2006 Awards – Jamal Amer – Yemen

International Press Freedom Awards


Jamal Amer
Courageous Yemeni editor undaunted by threats and harassment

Video featuring this awardee
in QuickTime format

Jamal Amer is the courageous editor of one of Yemen’s most independent weeklies, Al-Wasat, whose reporting on corruption, religious militancy, and sensitive political issues has triggered a number of frightening threats and attacks.

In August 2005, he was seized by four men believed to be security agents and held for six hours. The assailants beat him, accused him of being paid by the U.S. and Kuwaiti governments, and warned him about defaming “officials.” The men drove a blindfolded Amer to the top of a mountain, where they threatened to kill him. His abduction shocked Yemeni journalists, who took it as an explicit warning against the sort of enterprising journalism that had been a mark of Al-Wasat. It was the only Yemeni newspaper to interview a rebel cleric who had waged a long insurgency, and it regularly publishes reports by human rights and international organizations critical of the government. Just days before Amer’s kidnapping, the paper ran a daring story alleging that several government officials were exploiting state scholarships to send their own children to study abroad.

Before establishing Al-Wasat as an independent watchdog in 2004, Amer worked as a journalist for the opposition weekly Al-Wahdawi, where his reporting drew frequent legal attacks from authorities. He has been convicted of harming the public interest, offending King Fahd of Saudi Arabia, and damaging relations between Saudi Arabia and Yemen. A court once banned Amer from working as a journalist altogether.

The harassment has continued this year. Pro-government newspapers have accused Amer of being an agent of the West, and he and his family have been subjected to government surveillance.

Read Jamal Amer’s acceptance speech.

Read a CPJ report on Yemen’s press freedom situation:
http://www.cpj.org/Briefings/2006/yemen_3-06/yemen_3-06.html

Read about Amer in the English-language Yemen Times:
http://yementimes.com/article.shtml?i=992&p=opinion&a=3

Al-Wasat article alleging corrupt practices among government officials

Arabic version: http://www.alwasat-ye.net/modules.php?name=News&file=article&sid=1034


Acceptance speech

Ladies and Gentlemen,

I am proud to be among you tonight and grateful to CPJ for its strong support for press freedom and independent journalism. There has never been a time when your support has been more needed.

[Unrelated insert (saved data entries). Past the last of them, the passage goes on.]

Tl -7.217 -9.672 -1.888
Tl -1.992 -4.478 -1.881
Rb -4.559 -7.13 -1.598
Rb -9.804 -1.923 -1.649
S -1.939 -9.747 -1.222
S -7.187 -4.521 -1.173
S -9.677 -7.14 -1.141
S -4.469 -1.94 -1.139

Rb in place of one S atom (Al8Ga8Rb9S31Tl8, charge -1), relaxed in r2SCAN:
64
Lattice="0 -10.4187 0 -10.4241 0 0.0218 2.6277 0 -15.231" pbc="T T T"
S -0.377 -6.19 -14.154
S 1.868 -3.4 -14.185
S -5.72 -0.592 -14.216
S -3.04 -8.708 -14.147
Rb 2.145 -8.515 -13.723
Rb -3.379 -3.162 -13.677
Tl -6.247 -5.256 -13.582
Tl -0.259 -0.961 -13.425
Al -4.46 -9.833 -12.835
Ga -1.8 -7.376 -12.836
Al 0.7 -4.726 -12.818
Ga -7.731 -1.508 -12.636
S -3.129 -5.957 -11.66
S -0.773 -3.628 -11.57
S -5.817 -8.61 -11.451
S -8.276 -5.873 -11.454
S -3.165 -0.675 -11.453
S -0.469 -8.59 -11.375
S -6.064 -2.861 -11.431
Ga 0.798 -2.238 -10.4
Ga -4.438 -7.192 -10.324
Al -7.09 -4.362 -10.178
Al -1.858 -9.846 -10.111
Rb -8.424 -9.888 -9.697
Tl -0.785 -5.993 -9.63
Rb -3.138 -3.285 -9.308
Tl -5.144 -0.375 -9.308
S -5.458 -5.585 -9.052
S -3.162 -8.45 -8.856
S -0.824 -0.852 -8.768
S -8.529 -3.674 -8.611
Rb -8.039 -6.975 -8.275
S -4.65 -2.036 -6.478
S -7.259 -9.821 -6.435
S -2.021 -4.664 -6.404
S 0.192 -7.535 -6.328
Rb -4.503 -7.182 -6.054
Rb 0.553 -2.109 -6.085
Tl -1.942 -9.866 -5.9
Tl -6.9 -4.282 -5.893
Ga -3.291 -3.28 -5.095
Al -5.885 -0.685 -5.121
Ga -8.623 -8.577 -5.019
Al -0.771 -5.967 -5.028
S -7.211 -7.155 -3.975
S -4.58 -9.806 -3.862
S 0.597 -4.621 -3.884
S -7.227 -1.992 -3.878
S -4.573 -4.648 -3.809
S -1.955 -1.985 -3.807
S 0.6 -9.951 -3.714
S -2.088 -7.157 -3.655
Al -8.509 -5.926 -2.613
Ga -5.867 -3.26 -2.555
Ga -0.684 -8.509 -2.497
Al -3.318 -0.704 -2.541
Tl -2.107 -4.511 -1.678
Rb -4.681 -7.238 -1.634
Rb -9.746 -2.098 -1.565
Tl -7.366 -9.644 -1.467
S -7.197 -4.626 -1.287
S -2.015 -9.852 -1.191
S -9.675 -7.24 -1.187
S -4.555 -2.008 -1.177

Relaxed structures from a DFT study of these cases:
- tricarbonyl(trimethylenemethane)ruthenium adsorbed on 4H-SiC(0001), with one OH on each top Si atom
- the reaction Ru(tmm)(CO)3 → Ru(tmm)(CO)2* + CO (Ru(tmm)(CO)3 = tricarbonyl(trimethylenemethane)ruthenium) on 4H-SiC(0001), with one OH on each top Si atom
- the reaction O-H* + Ru(tmm)(CO)3 → O-Ru(CO)3(tmm·H)* (Ru(tmm)(CO)3 = tricarbonyl(trimethylenemethane)ruthenium) on 4H-SiC(0001), with one OH on each top Si atom

They can include metastable forms and reference structures, such as a clean host or a free molecule. Learned potentials proposed many of the starting structures, and made any amorphous part.

A slab (C55H30O15RuSi48), relaxed in r2SCAN+rVV10 with the first 36 atoms held:
149
Lattice="10.6518 0 0 -5.3259 9.2248 0 0 0 32.5" pbc="T T F"
H 0 0 6
H 5.326 0 6
H 2.663 1.538 6
H 7.989 1.538 6
H 0 3.075 6
H 5.326 3.075 6
H -2.663 4.613 6
H 2.663 4.613 6
H 0 6.15 6
H 5.326 6.15 6
H -2.663 7.688 6
H 2.663 7.688 6
C 0 0 7.098
C 5.326 0 7.098
C 2.663 1.537 7.098
C 7.989 1.537 7.098
C 0 3.075 7.098
C 5.326 3.075 7.098
C -2.663 4.612 7.098
C 2.663 4.612 7.098
C 0 6.15 7.098
C 5.326 6.15 7.098
C -2.663 7.687 7.098
C 2.663 7.687 7.098
Si 3.551 0 7.729
Si 8.876 0 7.729
Si 0.888 1.537 7.729
Si 6.214 1.537 7.729
Si -1.775 3.075 7.729
Si 3.551 3.075 7.729
Si 0.888 4.612 7.729
Si 6.214 4.612 7.729
Si -1.775 6.15 7.729
Si 3.551 6.15 7.729
Si -4.438 7.687 7.729
Si 0.888 7.687 7.729
C 3.551 0.001 9.617
C 8.877 0.001 9.617
C 0.888 1.536 9.617
C 6.214 1.536 9.617
C -1.775 3.076 9.617
C 3.551 3.076 9.617
C 0.888 4.611 9.617
C 6.214 4.611 9.617
C -1.775 6.151 9.617
C 3.551 6.151 9.617
C -4.438 7.686 9.617
C 0.888 7.686 9.617
Si 2.663 1.539 10.246
Si 7.989 1.539 10.246
Si 0 3.073 10.246
Si 5.326 3.073 10.245
Si -2.663 4.614 10.246
Si 2.663 4.614 10.246
Si 0 6.148 10.246
Si 5.327 6.148 10.246
Si -2.663 7.689 10.247
Si 2.663 7.689 10.246
Si -5.326 9.223 10.246
Si 0 9.223 10.246
C 2.664 1.542 12.129
C 7.99 1.542 12.129
C 0 3.071 12.13
C 5.327 3.07 12.128
C -2.663 4.618 12.13
C 2.663 4.617 12.129
C 0 6.145 12.13
C 5.326 6.146 12.13
C -2.663 7.692 12.13
C 2.663 7.691 12.129
C 0 9.22 12.128
C 5.326 9.221 12.129
Si 1.775 0.007 12.764
Si 7.101 0.006 12.763
Si 4.439 1.531 12.763
Si 9.765 1.531 12.765
Si 1.776 3.081 12.764
Si 7.102 3.081 12.763
Si -0.888 4.606 12.765
Si 4.439 4.606 12.762
Si -3.551 6.156 12.766
Si 1.775 6.156 12.764
Si -0.887 7.681 12.764
Si 4.438 7.681 12.764
C 1.781 0.018 14.654
C 7.107 0.016 14.653
C 4.444 1.521 14.655
C 9.77 1.521 14.659
C 1.781 3.092 14.654
C 7.108 3.092 14.653
C -0.883 4.596 14.657
C 4.444 4.595 14.652
C -3.546 6.168 14.661
C 1.781 6.167 14.657
C -0.881 7.671 14.655
C 4.444 7.671 14.656
Si 2.676 1.558 15.266
Si 8.001 1.555 15.264
Si 0.013 3.056 15.268
Si 5.34 3.055 15.26
Si -2.652 4.631 15.265
Si 2.676 4.631 15.261
Si 0.012 6.13 15.266
Si 5.335 6.13 15.265
Si -2.65 7.71 15.262
Si 2.675 7.707 15.266
Si -5.312 9.206 15.265
Si 0.014 9.206 15.263
O 2.781 1.631 16.913
O 8.096 1.621 16.91
O 0.14 2.995 16.913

In the Arab world, where I come from, rulers relinquish power only when there is a military coup or when they die. They consider a free and independent press to be their top enemy. The list of journalists killed or savagely attacked because of their work is getting longer and longer. Sadly, in my country, Yemen, assaults against journalists have become commonplace while journalists are constantly terrorized and prevented from doing their jobs by corrupt sheikhs, politicians, and military officials. In Yemen and the Arab world at large none of those responsible for attacking or killing journalists has been brought to justice. This ongoing impunity is an encouragement for the perpetrators to attack or kill more journalists.

The task of beleaguered Arab journalists and their supporters becomes more difficult whenever Western countries, considered as advocates of press freedom, violate this basic right themselves. My colleagues and I were troubled and angered by the injustice inflicted on Taysir Allouni, former Al-Jazeera correspondent in Afghanistan who is currently serving a seven-year prison sentence in Spain, his colleague Sami al-Haj, detained without charge or trial in Gunatanamo since 2002, and the many Iraqi journalists who have been detained without charge by the U.S. military occupying Iraq.

Such violations are likely to encourage Arab governments to commit more press freedom abuses.

Ladies and gentlemen, I would like to congratulate CPJ on its success in drawing the world’s attention to the pain inflicted on the press in Yemen and the Arab world. My thanks also go to all the guests and participants gathered here tonight for their support for press freedom.